ReviewAudited by ClawScan on May 1, 2026.

Overview

This is a coherent documentation-only TTS skill, but running its examples installs an external package and may create reusable voice-cloning files that users should protect.

This skill appears safe as documentation. Before running its examples, verify the Pocket TTS package, keep any web server on localhost unless intentionally exposing it, and protect or delete generated voice-cloning files.

Findings (3)

Artifact-based informational review of SKILL.md, metadata, install specs, static scan signals, and capability signals. ClawScan does not execute the skill or run runtime probes.

What this means

If the user runs the install command, they will execute code from the installed Pocket TTS package and its dependencies.

Why it was flagged

The documentation directs users to install an external package without pinning a version. This is normal for a package documentation skill, but it relies on public package provenance.

Skill content
pip install pocket-tts
# or
uv add pocket-tts
Recommendation

Verify the package source and version before installing, and consider pinning a known-good version in controlled environments.

What this means

Running the server makes a local TTS web interface/API available; changing the host could expose it beyond the local machine.

Why it was flagged

The skill documents a command that starts a FastAPI web server.

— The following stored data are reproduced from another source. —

Within PET-MAD-S 1.6 (machine-learned potential), N5Sc3Y2 (C2/m) is found to have a ΔEf of -2.08 eV per atom.
ordered Ba0.25Sr0.75Al2 (P3m1) was studied in GGA-PBEsol, where its ΔEf equals -0.25 eV per atom.
PbSc2SnO6 (R3) was studied in HSE, where its ΔEf equals -2.49 eV per atom.
HfNi2Pt (P4/mmm) was studied in RPA@r²SCAN, where its ΔEf equals -0.74 eV per atom.
Within r²SCAN, Al3Ca3NbO14Si2 (P321) is found to have a ΔEf of -3.27 eV per atom.
CuNiTa (P-6m2) was studied in MACE-MPA-0 (machine-learned potential), where its ΔEf equals -0.11 eV per atom.
Within SCAN, SrAgSi (P63/mmc) (remark: doubtful: it includes the strain energy of another functional's geometry) is found to have a ΔEf of -0.37 eV per atom.
Within HSE, Ta3VW2 (P4/mmm) is found to have a ΔEf of -0.05 eV per atom.
Within HSE, La4N3 (I4/mmm) is found to have a ΔEf of -1.16 eV per atom.
Within HSE, CsK3O6Pb4 (R3) is found to have a ΔEf of -1.21 eV per atom.
SSeSn (Pmn21) was studied in rVV10, where its ΔEf equals -0.39 eV per atom.
ordered Cr4Al0.5In0.5 (P-1) was studied in HSE (remark: not the ground state; doubtful), where its ΔEf equals 0.94 eV per atom.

The default and examples bind to localhost, which is purpose-aligned, but server exposure depends on user-selected host settings.

Skill content
pocket-tts serve --host "localhost" --port 8080
Recommendation

Keep the server bound to localhost unless you intentionally want network access, and stop it when finished.

What this means

Saved voice embeddings may allow future generation in the sampled voice if someone else obtains them.

Why it was flagged

Voice samples and derived embeddings can be reusable personal voice-cloning data. The behavior is central to the skill, but users should treat these files as sensitive.

Skill content
convert an audio file to a voice embedding in safetensors format. The safetensors file can then be loaded very quickly whenever you generate speech.
Recommendation

Use voice samples only with permission, store exported safetensors securely, and delete voice embeddings you no longer need.